Duplicate pages are pages with the same Title/H1/Similar Content. But in order for us to see the relation between the two pages, there are some tags that make this possible; they are:
Hreflang - This means the pages are a translation of each other.
Pagination - This means one page is continuing from another.
Canonical - This means both pages are the same, but one is the official version.
In the event that two pages do not have any of these tags to show the relation between them, then they are considered bad duplicates.
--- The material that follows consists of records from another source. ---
* (110)-oriented Al$_2$CuPd surface [Fm$\bar{3}$m], 10.6 Å film: MACE-MPA-0 (machine-learned potential) surface energy 1.02 J/m^2
* MgN$_3$Zr$_2$ [Pnma], Cu at the Mg position, 1 in 8: r2SCAN meta-GGA substitution energy 3.03 eV
* AuCsTe, film with its surfaces parallel to the (001) planes, about 14 Å thick, with Na for the outermost Cs: HSE06 hybrid DFT IP 5.00 eV
* AlIn$_4$N$_5$ [Cm]: HSE06 hybrid DFT theoretical bandgap energy 1.14 eV
* Mn2Pd5Cu [I4/mmm], Co substituting for Cu, 1 in 4: DFT (PBEsol) substitution energy 0.81 eV
* Cs$_2$O$_4$RbTc [I$\bar{4}$2m]: vdW-DF2 (remark: doubtful: it includes the strain energy of another functional's geometry) Cs$_3$TcO$_4$–Rb$_3$TcO$_4$ mixing energy (I$\bar{4}$2m endmembers as reference) 18.17 meV/atom
* Ca$_4$MgSr [P4/mmm]: DFT (PBEsol) density of states N(E) averaged over approximately E$_F$ ± 0.2 eV 1.152 states/eV per atom, arithmetic mean of the Voigt and Reuss shear moduli 9.50 GPa, Hill Young's modulus E$_H$ 24.33 GPa, elastic stiffness constant C$_{11}$ 30.17 GPa, elastic stiffness constant C$_{12}$ 10.68 GPa, elastic stiffness constant C$_{13}$ 15.81 GPa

In order to make them good duplicates, usually using a canonical to show the relation between them is used.
Ahrefs is quite advanced when it comes to grouping good duplicates -
- Two pages are part of the same group if they have the same canonical (no canonical is considered self-canonical).
- Two pages are part of the same group if they have the same hreflang.
- Two pages are part of the same group if they have the same pagination.
So in essence, take for example - if page "A" has the same canonical as page "B", and page "C" has a different canonical (but same hreflang as page "A"); then pages "A", "B" and "C" are part of the same group.
Upon completion of your site audit, in the Overview you will notice a horizontal bar graph portraying "HTML tags & content" (as pictured in the image below).
You may wonder what are "good" and "bad" duplicates; and ask yourself, "aren't all duplicates bad?"
Good Duplicates - These are pages that have the same content, but are made clear by using canonical, pagination, or hreflang tags.
Bad Duplicates - These are pages that are duplicates and do not have canonical or hreflang or pagination tags to show that they are the same content; OR they do have these tags (canonical or hreflang or pagination) but to different canonical versions - making them duplicates still.